Returns the log of multivariate gamma, also sometimes called the generalized gamma.

Parameters
andarray

The multivariate gamma is computed for each item of a.

dint

The dimension of the space of integration.

Returns
resndarray

The values of the log multivariate gamma at the given points a.

Notes

The formal definition of the multivariate gamma of dimension d for a real a is

$\Gamma_d(a) = \int_{A>0} e^{-tr(A)} |A|^{a - (d+1)/2} dA$

with the condition $$a > (d-1)/2$$, and $$A > 0$$ being the set of all the positive definite matrices of dimension d. Note that a is a scalar: the integrand only is multivariate, the argument is not (the function is defined over a subset of the real set).

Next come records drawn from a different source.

crystal	symmetry	case	functional	remark	result
Ge14H18Ag2Br4B2	P21/c	-	ML-r2SCAN+rVV10	-	mh 1.22 m_e
CaFeIr4SiO3(PO4)3(OH)5	C2/m, No. 12	-	ML-r2SCAN+U	-	electron effective mass 7.3 m_e
NaLiMnFeO4	Pnna, No. 52	-	ML-r2SCAN+U and HSE06	-	ε∞ 4.16
GeSb2Te4(0001)/PdS(001) heterointerface	-	-	ML-r2SCAN+rVV10 with HSE06 band edges	-	valence band offset Ev(GeSb2Te4) − Ev(PdS) 0.72 eV
Hf3In–a-HfO2 interface	-	-	ML-r²SCAN	a learned potential made the glass	unrelaxed work of adhesion 2.98 J/m^2
Sc2N	P-3m1, No. 164	neutral nitrogen-site vacancy, N-rich regime	ML-r²SCAN	-	formation energy 4.81 eV
SrHf3N4	Pm-3m	(110) surface	ML-r²SCAN	-	work function 1.94 eV
K4La5Ga3Cu6Te20	I-42m	Cu migration by the interstitial mechanism, charge: 1, path: the easiest	ML-r2SCAN+rVV10 on a learned potential's paths	-	activation energy for migration 0.37 eV
Sc6GeTe5	C2/m, No. 12	-	ML-r²SCAN	-	electrical resistivity at 300 K 42.3 μΩ cm
monolayer MoTe2 on Rh(100)	-	-	ML-r2SCAN+rVV10	-	rigid work of separation 1.78 J/m^2
BaAlC	R-3m	-	ML-PBEsol with spin–orbit coupling	-	electrical resistivity at 300 K 56 μΩ cm
Ba2Sr3Ti6Cu6H4O22	P-1, No. 2	-	ML-HSE06	without LO-TO splitting	highest Γ-point phonon frequency 2789 1/cm
RbBe2HgF8	P-1, No. 2	-	ML-r2SCAN+U	-	mh 12.5 m_e
AlN(0001) covered by PdIn	-	-	ML-r²SCAN	-	interfacial energy per unit area (γ_int) 2.08 J/m^2
AlCu4Zn5	Pmmm, No. 47	-	ML-r²SCAN	-	intraband plasma frequency 7.79 eV
TeB2C2(0001) slab	R-3m, No. 166	-	ML-r2SCAN+D4	-	work function 4.21 eV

ML estimates for real and hypothetical materials (not first-principles results).

Q: What does ML-r²SCAN give for TiRu<sub>3</sub>O<sub>8</sub> [#71]?
A: The direction-averaged coefficient of linear thermal expansion (CLTE) at room temperature is 4.8 ppm/°C.

Q: What does ML-r²SCAN give for neutral Vac<sub>O</sub> in Zr<sub>4</sub>Ta<sub>2</sub>O<sub>13</sub> [#5] (O-rich limit)?
A: The E<sub>f</sub> is 5.88 eV.

Q: What does ML-r2SCAN+rVV10 give for AgAuSnSe4 [I-4]?
A: The E<sub>form</sub> is -0.15 eV/atom.

Q: What does ML-r²SCAN give for a dilute Sb impurity in Fe [#194]?
A: The E<sub>sol</sub> relative to the pure solute element is 0.67 eV.

Q: What does ML-HSE give for Bi<sub>7</sub>PtO<sub>14</sub>F<sub>46</sub> [#119]?
A: The high-frequency relative permittivity is 2.56.

Task: estimate the ML-r2SCAN and r2SCAN+rVV10 result for Ge<sub>12</sub>Te<sub>10</sub>P<sub>8</sub>W<sub>15</sub> [#1].
Answer: high-frequency relative permittivity 18.1

Q: What does ML-r²SCAN give for the ordered HfGe<sub>0.5</sub>Si<sub>1.5</sub> (111) surface [#5]?
A: The surface formation energy is 1.58 J/m².

Q: What does ML-r2SCAN+rVV10 give for the Y<sub>5</sub>Ga<sub>2</sub>Sb (100) surface [#63]?
A: The surface formation energy is 1.23 J/m².

Task: estimate the ML-r²SCAN result for Ca<sub>3</sub>Sc<sub>4</sub>O<sub>9</sub> [#12].
Answer: E<sub>form</sub> -3.59 eV/atom

Task: estimate the ML-r²SCAN result for the crystalline Zr<sub>3</sub>Hf/a-ZrO<sub>2</sub> interface (remark: a learned potential made the glass; this method failed a lab check).
Answer: effective workfunction Φ<sub>eff</sub> 3.57 eV

Task: estimate the ML-r²SCAN result for amorphous 43.9Ta<sub>2</sub>O<sub>5</sub>·56.1SiO<sub>2</sub> (remark: a learned potential made the glass).
Answer: ΔE<sub>f</sub> -2.92 eV/atom

Task: estimate the ML-r2SCAN+rVV10 with HSE06 band edges result for a cubic NaCl(100)/B1 MgO(100) junction, lattice match 2.
Answer: VBO (NaCl − MgO) -1.33 eV

Task: estimate the ML-r2SCAN+rVV10 with HSE06 band edges result for a TiN(001) coating on orthorhombic perovskite-structured LaScO<sub>3</sub>(010).
Answer: electron barrier height 2.09 eV

Q: What does ML-r²SCAN give for Ni<sub>2</sub>ZnSn<sub>3</sub> [#160]?
A: The estimated band gap is 0.00 eV.

Q: What does ML-r2SCAN+rVV10 give for KCeSe<sub>2</sub> [#141]?
A: The shear elastic modulus is 23.6 GPa.

Q: What does ML-r2SCAN+rVV10 give for amorphous 77.2SiO<sub>2</sub>·17B<sub>2</sub>O<sub>3</sub>·5.8SrO (remark: a learned potential made the glass)?
A: The modulus of elasticity in tension is 49.8 GPa.

Task: estimate the ML-r2SCAN+rVV10 with HSE06 band edges result for a body-centered cubic Nb(110)/trigonal BaSb<sub>2</sub>O<sub>6</sub>(11-20) Schottky contact (remark: this method failed a lab check).
Answer: electron barrier height 0.50 eV

Task: estimate the ML-r2SCAN+rVV10 result for ZnYbI<sub>4</sub> [#10].
Answer: effective mass of electrons 0.54 m0

Q: What does ML-r2SCAN, from the Fermi surface give for CeCrGe<sub>3</sub> [#194]?
A: The directionally averaged Drude plasma energy is 1.59 eV.

Q: What does ML-r2SCAN+rVV10 give for the Nb(110)/single-layer PtTe<sub>2</sub> junction?
A: The rigid work of separation is 2.02 J/m².

Q: What does ML-r2SCAN with HSE06's shift give for amorphous Hf66Sc34 oxynitride with 14% N (remark: a learned potential made the glass; this method failed a lab check)?
A: The estimated E<sub>Tauc</sub> is 4.10 eV.

Q: What does an ML model of the study of adsorption in HSE06 (starting from r2SCAN's structures) give for the C<sub>4</sub>H<sub>10</sub>INO (010) surface [#14]?
A: The ΔE<sub>ads</sub>(NH<sub>3</sub>) at the HSE06 level is -0.52 eV.

Task: estimate the ML-r2SCAN+rVV10 result for the AgGaSe<sub>2</sub> (102) surface [#122] (from the bulk band edges).
Answer: IP 5.62 eV

Q: What does ML-r2SCAN+rVV10 with HSE06 band edges give for the AuAl<sub>2</sub>(111)/single-layer BiOI junction (remark: this method failed a lab check)?
A: The electron barrier height is -0.55 eV.

Q: What does ML-r2SCAN+U+rVV10 give for MnPO<sub>3</sub>F·2H<sub>2</sub>O [#2]?
A: The effective mass of electrons is 0.50 m0.

Task: estimate the ML-r2SCAN+rVV10 with HSE06 band edges result for a rhombohedral MgCN<sub>2</sub>(01-12)/cubic RbF(100) junction, lattice match 2.
Answer: VBO (MgCN<sub>2</sub> − RbF) 3.15 eV

Task: estimate the ML-r2SCAN+rVV10 result for Rb<sub>3</sub>MnS<sub>3</sub> [#14].
Answer: bulk modulus 22.2 GPa

Task: estimate the ML-r²SCAN result for the CsLiZnPo<sub>2</sub> (112) surface [#119] (from the bulk band edges).
Answer: IP 4.33 eV

Task: estimate the ML-r2SCAN+rVV10 with HSE06 band edges result for a CuAu(101) coating on rock salt-structured LiF(110).
Answer: electron barrier height 6.30 eV

Q: What does ML-r²SCAN give for the (101) surface of Cs2KB9O15 [P-42m]?
A: The surface formation energy is 0.54 J/m².

Task: estimate the ML-r²SCAN result for the In<sub>4</sub>WO<sub>5</sub> (312) surface [#97].
Answer: electron work function 3.98 eV

Q: What does ML-r2SCAN+rVV10 give for Na(110) on NaF(110) (rock salt structure) (remark: this method failed a lab check)?
A: The interfacial work of separation is 0.43 J/m².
# A fitted model's guesses

Formula, Symmetry, System, Method, Remark, Result
Mg3PAs, P3m1, -, ML-r2SCAN+rVV10, -, formation enthalpy -0.8 eV per atom
LuPtIn₂, Cmcm, "neutral In vacancy (V(In)), In-rich", ML-r2SCAN meta-GGA, -, formation energy 1.6 eV
Sc/GaSb (001), -, -, ML-r2SCAN meta-GGA, -, γ_int -2.0 J/m²
LiTa3Te4, Cmmm, (010) surface, ML-r2SCAN+rVV10, -, electron work function 3.9 eV
"film of tetragonal K₂HgO₂ (001) on tetragonal CuInSe₂ (110), fit 2", -, -, ML-r2SCAN+rVV10, this method failed a lab check, work of separation per unit area 0.2 J/m²
amorphous Cu77W15Ni6Si2, -, -, ML-r2SCAN meta-GGA, a learned potential made the glass, formation energy E_f 0.2 eV per atom
CaMoO₄, I4₁/amd, "(101) slab, from the bulk band edges", ML-r2SCAN meta-GGA, -, IP 6.7 eV
Y(SeO3)Cl, Pnma, -, ML-r2SCAN meta-GGA, without LO-TO splitting, highest-frequency Γ mode without LO–TO splitting 877 cm^-1
SrTiN2, P4/nmm, -, ML-r2SCAN meta-GGA, -, r2SCAN electronic dielectric constant 7.1
NdCu₂O₄, C2/c, -, ML-HSE06 hybrid DFT, -, optical permittivity ε_opt 6.0
Hf(0001) on LaPO4(010) (monazite structure), -, -, ML-r2SCAN+rVV10, this method failed a lab check, interface separation energy 1.2 J/m²
amorphous Ta75Al21La4 oxide, -, -, ML-r2SCAN meta-GGA, a learned potential made the glass, estimated band gap E_g including band-tail states 3.7 eV
"Fm-3m HoAs(100) on R-3c Ga2O3(0001), fit 2", -, -, ML-r2SCAN+rVV10 with HSE06 band edges, this method failed a lab check; 4f levels left out, Schottky barrier Φ_n 0.7 eV
"amorphous Si-C (42 at.% C, balance Si, mass density 2.315 g cm⁻³)", -, -, ML-r2SCAN+rVV10, a learned potential made the glass, Young's modulus 162 GPa
CuNiC₄, C2/c, -, ML-HSE06 hybrid DFT, -, estimated VBM–CBM gap 0.2 eV
Y₂CS, P6₃/mmc, at 300 K, ML-r2SCAN meta-GGA, -, lattice thermal conductivity without isotope scattering 11 W/m-K
SrMgMnF₆, P3̄1c, -, ML-r2SCAN+U and HSE06, -, static relative permittivity 7
MgGa₂Se₄, I4̄2m, -, ML-r2SCAN+rVV10, -, effective hole mass 0.9 mₑ
amorphous W₀.₁₈As₀.₀₇Sb₀.₂₁Te₀.₅₄, -, -, ML-r2SCAN with HSE06's shift, a learned potential made the glass; this method failed a lab check, estimated Tauc band gap 0.9 eV
SrLa2Ni15P6, Pmmn, -, ML-HSE06 hybrid DFT, -, estimated VBM–CBM gap 0.0 eV
PbTiO₃–KTa₀.₅Nb₀.₅O₃ heterointerface on LaAl₀.₅Ga₀.₅O₃(001), -, -, an ML model of a dielectric-dependent hybrid with spin–orbit coupling, this method failed a lab check, VBO (first layer relative to the second layer) 1.4 eV
amorphous Zn₀.₇P₀.₁₈Ga₀.₁₂O₁.₃₃, -, -, ML-r2SCAN+rVV10, a learned potential made the glass, formation energy E_f -1.9 eV per atom
Ca₁₂PdRu₃O₂₄, P4/mmm, (001) slab, ML-r2SCAN meta-GGA, -, γ_surf 0.7 J/m²
Al0.1875Ga0.8125As0.0625P0.9375/In0.8125Al0.1875As0.25P0.75 on GaAs(110), -, -, ML-HSE06 with spin–orbit coupling, this method failed a lab check, CBO (second layer relative to the first layer) -0.1 eV
Ba₆ZrTi₃Ge₂O₁₈, P1, (011̄) slab, ML-r2SCAN+rVV10, -, γ_surf 1.2 J/m²
amorphous Y₀.₅₆Ta₀.₄₁Ti₀.₀₃O₁.₉₃, -, -, ML-r2SCAN meta-GGA, a learned potential made the glass, estimated band gap E_g including band-tail states 3.9 eV
MgCrPt2, P4/mmm, -, ML-r2SCAN meta-GGA, -, formation enthalpy -0.6 eV per atom
Li₂CN₂, I4/mmm, interstitial H atom (Hᵢ), ML-HSE06 hybrid DFT, further charges may be stable, (1-/0) defect level above the top of the valence band 3.1 eV
amorphous SiO2/HfO2 with an oxide layer of 75% Po and 25% V, -, -, ML-r2SCAN meta-GGA, a learned potential made the glass; this method failed a lab check; the HfO2 is largely crystalline, ΔV_th -0.86 V
I-42d AgAlS2(101) on Cmcm Ca3NbN3(010), -, -, ML-r2SCAN+rVV10 with HSE06 band edges, -, VBO (film relative to the substrate) -1.7 eV
BaYCuSe₃, Cmcm, "V(Cu) migration, ion charge: 1, path: the easiest", ML-HSE06 on a learned potential's paths, -, migration energy barrier 1.6 eV
cubic ScPd₃ (110)/cubic Sc₂O₃ (100), -, -, ML-r2SCAN+rVV10 with HSE06 band edges, this method failed a lab check, Schottky barrier Φ_n 1.6 eV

This can be proven to be equal to the much friendlier equation

$\Gamma_d(a) = \pi^{d(d-1)/4} \prod_{i=1}^{d} \Gamma(a - (i-1)/2).$

References

R. J. Muirhead, Aspects of multivariate statistical theory (Wiley Series in probability and mathematical statistics).

Examples

>>> from scipy.special import multigammaln, gammaln
>>> a = 23.5
>>> d = 10
>>> multigammaln(a, d)
454.1488605074416


Verify that the result agrees with the logarithm of the equation shown above:

>>> d*(d-1)/4*np.log(np.pi) + gammaln(a - 0.5*np.arange(0, d)).sum()
454.1488605074416